[[ Supplied text open ]]

For those into checking out the conditions billions of years ago, check out the Hubble Space Telescope's Deep Space Objects. Just be warned that such excursions can be addictive in terms of incredible beauty and random acts of sacred geometry.
10 Billion years later
Moving right along, our next stop is the formation of our Solar System. As you might have suspected in the description of the creation of our universe, the details of that particular creation were not based on eyewitness reports. Essentially, it’s all theory (theory being the term for what constitutes the current scientific fad, wild guess, or which provides for the all important legitimacy previously mentioned). One might suspect, therefore, that any epic of creation of our Solar System might fall into that same category. Not necessarily! We may have an eyewitness source! No kidding!
The following descriptions are based on ancient Sumerian texts (including their subsequent translations into other languages). And while these texts may also be based on ancient theories, there is reasonable cause to believe that eyewitness accounts may not be totally out of the picture. (More on this later -- much later, like Episode III or IV).
There is the additional factor that these ancient texts ("published" circa 3,000 to 10,000 B.C.E.) have been incredibly accurate in describing our Solar System as it is presently constituted -- a fact we shall soon encounter. There is the added nicety that this description existed at least 5,000 years before mainstream science developed its own currently held views. It is in fact delightfully amusing that recent discoveries (within the last several decades) have required mainstream science to modify its theories on the origins of the Solar System, and in many cases, to align them with the original Sumerian view.

[[ Supplied text closed ]]

→ Apply what you read:
(1) List every sentence in the Solar System text that ends with an exclamation point.
(2) According to the Solar System text, around what dates were the ancient texts "published"?
(3) Does each of these statements agree with the Solar System text? Reply yes or no to each and quote the words that decide it. (a) The descriptions that follow are based on ancient Sumerian texts. (b) The details of the creation of our universe came from eyewitness reports. (c) Recent discoveries have left mainstream science's theories on the origins of the Solar System unchanged.

[[ Data records open ]]

Computed values

At the PET-OMat-S (machine-learned potential) level, orthorhombic Ni2TiZn [Pmmm, no. 47] shows a polycrystalline shear modulus in the Voigt-Reuss-Hill approximation of 41.92 GPa, a VRH Young's modulus of 115.0 GPa, a VRH Poisson's ratio of 0.372, a longitudinal acoustic velocity (polycrystalline average) of 5.243 km s⁻¹, a speed of sound (shear waves, polycrystal) of 2.368 km s⁻¹ and a Debye temperature from elastic constants of 339.8 K.
According to MACE-MPA-0 (machine-learned potential), rhombohedral MoW3 [R-3m, no. 166] ((0001) plane strained biaxially by +1%) has a strain-induced change in total energy of 4.976 meV atom⁻¹ and an average in-plane stress (tensile positive) of 4.916 GPa.
At the MACE-MPA-0 (machine-learned potential) level, orthorhombic As6Ca5Ga2 [Pbam, no. 55] (P = 0.5 GPa) shows a V/N of 24.2 Å^3/atom. In the lab, As6Ca5Ga2 (Pbam) at ambient pressure shows a volume of 23.90 Å³/atom (diffraction).
According to LDA, hexagonal CNa6S [P-6m2, no. 187] has an enthalpy of formation of 0.17 eV/atom.
At the PET-OMat-S (machine-learned potential) level, rhombohedral Co2NiRuSi8 [R3m, no. 160] ((10-10) plane strained biaxially by +1%) shows a strain-induced change in total energy of 1.539 meV atom⁻¹ and an average in-plane stress (tensile positive) of 1.835 GPa.
According to Stillinger-Weber (force field), monoclinic HgS2Zn [Cm, no. 8] has a polycrystalline shear modulus in the Voigt-Reuss-Hill approximation of 24.53 GPa and a VRH Young's modulus of 66.61 GPa.
At the HSE06 level, orthorhombic HfO2 [Pca21, no. 29] ((001) plane strained biaxially by -1.5%) shows a theoretical minimum direct band gap of 6.177 eV. As measured, unstrained HfO2 (monoclinic, P21/c) has a smallest direct gap of 5.61 eV (powder, 300 K, diffuse reflectance).
According to PET-OMat-S (machine-learned potential), trigonal Nb2S3Se [P-3m1, no. 164] (5% unlike-species pairs, P-3m1 ordering) (remark: doubtful: it includes the strain energy of another functional's geometry) has an energy per atom referenced to the P3m1-ordered phase with 20% unlike pairs of 1.108 meV atom⁻¹.
At the PBEsol level, tetragonal BaO6Ru2Sr [P4/mmm, no. 123] (-1.5% biaxial strain parallel to (001), zero out-of-plane strain) shows a net spin moment of 0.32 Bohr magnetons per atom.
At the HSE06@PBE level, CsKClI [R3m] (+1.12% shear strain between [1-100] and [0001]) shows a theoretical band gap of 4.71 eV.
At the PBE level, trigonal Hf4N6NbZr [P3m1, no. 156] shows an enthalpy of formation of -1.64 eV/atom.
According to PBE, Ta11V2Fe6Co7 [R-3m] has an enthalpy of formation of -0.18 eV/atom.
At the LAK level, monoclinic CN3Ta2W2 [Cm, no. 8] (remark: doubtful: it includes the strain energy of another functional's geometry) shows an enthalpy of formation of -0.28 eV/atom.
According to SevenNet-0+D3(BJ) (machine-learned potential), cubic BaO6SrZr2 [Fm-3m, no. 225] has a frequency of the lowest Γ-point optical mode (negative values denote imaginary frequencies) of -140.0 cm-1.
According to WC, tetragonal O6RuSr2Ti [P4/mbm, no. 127] has a net spin moment of 0.15 Bohr magnetons per atom.
At the MACE-MPA-0 (machine-learned potential) level, monoclinic Ge3PdPt3Si [Pm, no. 6] (remark: without LO-TO splitting) shows a highest Γ-point phonon frequency of 323 cm-1.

[[ Data records closed ]]

→ Responses:
(1)
- Not necessarily!
- We may have an eyewitness source!
- No kidding!

(2) Circa 3,000 to 10,000 B.C.E.

(3)
(a) Yes: "The following descriptions are based on ancient Sumerian texts"
(b) No: "the details of that particular creation were not based on eyewitness reports"
(c) No: "have required mainstream science to modify its theories on the origins of the Solar System"